President April 01, 1977 - October 13, 1977

Huntington Hardisty (1929 – 2003) had been a U.S. Navy captain and the Dean of Academics under Vice Admiral Julien J. Le Bourgeois, 1976 – 1977. As a newly promoted flag officer, he succeeded Le Bourgeois in April 1977 as the U.S. Naval War College’s thirty-ninth president. His six-month tour is the shortest of all and characterized by a conscientious application to carrying on academic programs inaugurated by his predecessor.
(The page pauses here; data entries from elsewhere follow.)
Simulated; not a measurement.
{"formula": "Fe3Co", "space_group": "P4/nmm", "property": "plasma frequency and Fermi velocity", "method": {"name": "r²SCAN", "program": "The DFT code and BoltzTraP2 26.3.1", "known_error": "In our tests on 28 metals, its plasma frequencies missed the measured ones by 13% in the median and were mostly too high, most of all in the magnets Fe and FeSn, at 1.7 and 2.6 times the measured."}, "notes": ["BoltzTraP2 interpolated the bands from 540 irreducible k-points. The sums over the Fermi surface are at 300 K, without spin–orbit coupling. The plasma frequency is Drude's, unscreened. All electrons are taken to have one mean free path λ, which isn't calculated. Correlations that make electrons heavier are left out.", "These are the figures of the magnetic order that is given, and can change much with that order.", "The remaining notes are on the crystal's structure and ground state.", "r²SCAN can give a metal moments that are too large, or that the real one lacks, and can choose the wrong order."], "structure": {"origin_choice": 2, "cell": {"a": 2.831, "c": 11.488}, "sites": [["Fe", "2c", 0.25, 0.25, 0.0622], ["Fe", "2c", 0.25, 0.25, 0.5653], ["Fe", "2c", 0.25, 0.25, 0.81], ["Co", "2c", 0.25, 0.25, 0.3133]], "relaxed_in": "r²SCAN", "starting_structure": "a calculated one from the Alexandria database"}, "values": {"plasma_frequency_eV": 6.04, "rms_fermi_velocity_1e5_m_per_s": 6.53, "resistivity_times_mean_free_path_1e-16_ohm_m2": 10.9, "lowest_plasma_frequency_eV": 6.03, "highest_plasma_frequency_eV": 6.06, "resistivity_times_mean_free_path_along_best_axis_1e-16_ohm_m2": 9.97, "resistivity_times_mean_free_path_along_worst_axis_1e-16_ohm_m2": 13.2, "spin_polarisation_of_current_percent": 65}, "ground_state": {"method": "r²SCAN", "program": "dft", "energy_above_hull_meV_per_atom": 0, "magnetic_order": "ferromagnetic"}, "notes_on_the_results": {"notes": ["The plasma frequency is 6.03 eV in the ab plane and 6.06 along c, with a root mean square of 6.04.", "The resistivity times λ is 9.97 × 10⁻¹⁶ Ω m² in the ab plane and 13.2 along c, with a harmonic mean of 10.9.", "The mean plasma frequency is 5.48 eV for the majority spin and 2.54 eV for the minority spin, which add in squares. In these sums the two spins have 0.13 and 0.25 states per eV and atom, with root-mean-square velocities of 10.1 and 3.40 × 10⁵ m/s. With one relaxation time, the current's spin polarisation is 65%, in favour of the majority spin."]}, "run_times": {"this_property": ["r²SCAN single point with band energies, 6 runs (8 atoms, 864 k-points, spin-polarised): from 13 s (bands at 90 k-points) to 18 s (bands at 270 k-points) on 16 vCPUs (AMD EPYC), summing to 1.7 min.", "BoltzTraP2, band interpolation and Boltzmann transport, 3 runs (8 atoms, 16 bands): from 28 s (90 irreducible k-points) to 32 s (540 irreducible k-points) on 4 vCPUs (Intel Xeon), summing to 90 s.", "Together these used 33 vCPU-minutes."]}}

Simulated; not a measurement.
{"formula": "CaSi(PO4)2", "space_group": "P-3", "property": "effective masses", "method": {"name": "r²SCAN without spin–orbit coupling or phonons, as the bare bands' conductivity masses, averaged over each edge's carriers at 300 K", "program": "The DFT code and BoltzTraP2 26.3.1", "known_error": "In our tests against HSE06 with spin–orbit coupling, r²SCAN's mean masses were 8% off for the electrons of 12 semiconductors and 13% off for the holes of nine, which were mostly too light."}, "notes": ["A carrier's mass is the harmonic mean over directions.", "The distance to the next band is the least at one k-point, among the states within 0.1 eV of the edge.", "The remaining notes are on the crystal's structure and ground state.", "The gap in r²SCAN is typically 20 to 30% too narrow, by our tests."], "values": {"electron_mass_mₑ": 0.52, "electron_masses_by_direction_mₑ": {"in the ab plane": 0.53, "along c": 0.51}, "electron_density_of_states_mass_mₑ": 0.51, "effective_density_of_conduction_states_at_300_K_per_cm3": 9.1e+18, "conduction_bottom_at": "Γ", "distance_to_the_next_conduction_band_eV": 0.49, "hole_mass_mₑ": 2.8, "hole_masses_by_direction_mₑ": {"in the ab plane": 3.3, "along c": 2.1}, "hole_density_of_states_mass_mₑ": 6.3, "effective_density_of_valence_states_at_300_K_per_cm3": 3.9e+20, "valence_top_at": "A", "distance_to_the_next_valence_band_eV": 0.0}, "structure": {"cell": {"a": 4.666, "c": 6.802}, "sites": [["Ca", "1a", 0, 0, 0], ["Si", "1b", 0, 0, 0.5], ["P", "2d", "1/3", "2/3", 0.2708], ["O", "2d", "1/3", "2/3", 0.0497], ["O", "6g", 0.0589, 0.3258, 0.3435]], "relaxed_in": "r²SCAN", "starting_structure": "a calculated one from the Alexandria database"}, "ground_state": {"method": "r²SCAN", "program": "dft", "energy_above_hull_meV_per_atom": 54, "magnetic_order": "none"}, "notes_on_the_results": {"notes": ["Two bands meet at the valence top, to within 5 meV."]}, "run_times": {"this_property": ["r²SCAN single point with band energies (12 atoms, 81 k-points, bands at 68 k-points): 11 s on 4 vCPUs (AMD EPYC).", "r²SCAN single point with band energies, 4 runs (12 atoms, 81 k-points): from 6 s (bands at 260 k-points) to 8 s (bands at 320 k-points) on 16 vCPUs (AMD EPYC), summing to 28 s.", "BoltzTraP2, band interpolation and Boltzmann transport (12 atoms, 6 bands, 588 irreducible k-points): 10 s on 4 vCPUs (AMD EPYC).", "Together these used 8.9 vCPU-minutes."]}}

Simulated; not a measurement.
{"formula": "Cu4SnSb", "space_group": "F-43m", "property": "optical response and colour of a metal", "method": {"name": "r²SCAN", "program": "dft", "known_error": "In our tests on 21 metals, its reflectance near 633 nm missed the measured one by 4 percentage points in the median, but by 19 to 28 in copper, TiN and AuAl₂, and in an earlier test by 38 in VN."}, "notes": ["The spectrum is that of independent particles, without local fields or spin–orbit coupling. The free electrons' damping isn't calculated, but taken as 0.1 eV. The transitions between bands are smeared by 0.1 eV, and their lifetimes, which would smooth peaks and dips, are left out.", "A reflectance is a flat surface's at normal incidence, and the colour is that of its mirror reflection in daylight. They and ε are means over polarisations. The film is free-standing and has that mean ε, and the sunlight is AM1.5G. The sphere is far smaller than the wavelength, and a value for a range is a mean over photon energy.", "r²SCAN puts the filled d bands of Cu too high, so any transitions from them begin too low, in a true metal by some tenths of an eV.", "The lowest plasmon is taken as the first energy at which ε₁ rises through zero with an ε₂ under 2, or under 5 if that zero is sharp. The strongest peak of energy loss can lie far higher. Over 8 eV ε₁ often grazes zero, so the plasmon can be many eV wide, and another zero could have counted. Its energy hasn't been tested against measurement."], "values": {"unscreened_plasma_energy_of_free_electrons_eV": 7.4, "lowest_plasmon_eV": 14.77, "interband_onset_eV": null, "reflectance_percent": {"450 nm": 68, "550 nm": 72, "633 nm": 71, "650 nm": 70}, "permittivity_at_633_nm": {"ε1": -16, "ε2": 37}, "interband_ε2": {"0.5 eV": 84, "0.75 eV": 41, "1 eV": 24, "1.25 eV": 19, "1.5 eV": 22, "2 eV": 33, "3 eV": 14, "5 eV": 6.9}, "plasmonic_quality_−ε1/ε2_at_633_nm": 0.45, "colour_CIELAB": {"L*": 88, "a*": -1, "b*": 3, "C*": 3}, "sunlight_absorbed_by_an_opaque_piece_percent": 26, "daylight_through_a_10_nm_film_percent": 14, "absorption_of_a_small_sphere_in_water_um2_per_um3": {"400 to 700 nm": 10, "700 to 1350 nm": 3.9}, "mean_interband_ε2_from_800_to_2500_nm": 33}, "structure": {"cell": {"a": 7.209}, "sites": [["Cu", "16e", 0.6251, 0.6251, 0.6251], ["Sn", "4a", 0, 0, 0], ["Sb", "4c", 0.25, 0.25, 0.25]], "relaxed_in": "r²SCAN", "starting_structure": "a calculated one from the Alexandria database"}, "ground_state": {"method": "r²SCAN", "program": "dft", "energy_above_hull_meV_per_atom": 167, "magnetic_order": "none"}, "notes_on_the_results": {"notes": ["With the transitions between bands, the lowest plasmon lies at 14.77 eV, where the mean ε₁ rises through zero and ε₂, with the free electrons' part, is 0.61.", "Up to 8 eV, the mean ε₂ of the transitions between bands has a local peak of 38 at 1.8 eV. It is already over 1 at 0.3 eV, the lowest energy that is looked at, so no onset is given. A clear window, in which it stays under 1 just above the plasmon, is looked for only where the plasmon lies under 5 eV.", "Between 0.5 and 5 eV, a small sphere of it in water absorbs with its most prominent peak at 1.48 eV, where its cross-section for each volume is 6.6 μm² per μm³ and ε is −7.9 + 23i. By 5 eV that cross-section has risen further, to 74. The sphere's plasmon needs ε₁ near −3.5 and a small ε₂."]}, "run_times": {"this_property": ["r²SCAN single point with independent-particle optics (6 atoms, 9×9×9 k-mesh, 84 bands, k·p interpolation between the k-points): 54 s on 4 vCPUs (Intel Xeon)."]}}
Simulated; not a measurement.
{"formula": "BaAu4Sn", "space_group": "C2/m", "property": "Mössbauer parameters", "of": {"nucleus": "119Sn"}, "method": {"name": "r²SCAN", "program": "dft", "known_error": "In our tests its isomer shifts missed 27 measured ones by 0.12 mm/s on average, and its splittings were typically a quarter off, and too large for tin(II)."}, "notes": ["The parameters are for atoms at rest. Velocities are for the γ ray of 23.87 keV. The splitting has the sign of eQVzz, for the excited level's tabulated quadrupole moment Q of −132 mb (Stone, IAEA, INDC(NDS)-0833, 2021).", "The isomer shift is against CaSnO₃ or SnO₂, from the density at the nucleus by a straight line that is fitted to the measured shifts of 27 sites. How well it ranks similar crystals hasn't been tested.", "Spin–orbit coupling is left out, which can move the gradients at and beside Au and Sn. In our tests it moved some heavy elements' by next to nothing, and Bi's in Bi₂Se₃ by over half."], "values": {"sites": {"Sn": {"isomer_shift_mm_per_s": 2.14, "quadrupole_splitting_mm_per_s": -0.5, "Vzz_1e21_V_per_m2": 5.8, "asymmetry": 0.51, "Vzz_axis": "at 88° to its shortest bond (to Au)"}}}, "structure": {"cell": {"a": 11.037, "b": 7.824, "c": 7.063, "beta": 108.06}, "sites": [["Ba", "4i", 0.1645, 0, 0.7708], ["Au", "4g", 0, 0.2601, 0], ["Au", "4i", 0.1531, 0, 0.2497], ["Au", "8j", 0.1216, 0.307, 0.4184], ["Sn", "4i", 0.4044, 0, 0.245]], "relaxed_in": "r²SCAN", "starting_structure": "a calculated one from the Alexandria database"}, "ground_state": {"method": "r²SCAN", "program": "dft", "energy_above_hull_meV_per_atom": 59, "magnetic_order": "none"}, "notes_on_the_results": {"notes": ["By Löwdin's projections, Sn's valence shell holds 1.60 s and 2.91 p electrons, of which the p orbital along the axis of Vzz holds 0.94 electrons, and the two across it 0.98 each on average. These counts move charge from anions to cations, so they compare only between sites with like neighbours, and to about 0.03 electron. In our tests an imbalance of under 0.2 electron followed the gradient poorly. In a few test crystals an s electron was worth about +3.6 mm/s of shift, and a p electron −0.4."]}, "run_times": {"this_property": ["r²SCAN single point with electric field gradients, 2 runs (12 atoms): 23 s (384 k-points) and 37 s (648 k-points) on 16 vCPUs (Intel Xeon).", "r²SCAN single point (12 atoms, 384 k-points): 40 s on 16 vCPUs (Intel Xeon).", "Together these used 27 vCPU-minutes."]}}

He later went on to serve as a four-star admiral as Vice Chief of Naval Operations, 1987 – 1988, and Commander in Chief, United States Pacific Command, 1988 – 1991.

Tony Sarro, 1976
Vice Admiral Julien J. Le Bourgeois
Julien J. Le Bourgeois
Vice Adm.
President August 09, 1974 - April 01, 1977

The focus of the administration of Vice Admiral Julien J. Le Bourgeois was the consolidation and refinement of the radical
changes in curriculum and organization that had been made during the previous administration. Admiral Le Bourgeois also initiated action with the Navy Department leading to the creation of a Center for Advanced Research in 1980. Noteworthy, too, was a project initiated in 1976 for a museum of naval warfare and the U.S. Navy’s regional history in the U.S. Naval War College’s original home, Founders Hall. The building had been Naval Station headquarters until 1974, when it reverted to the College.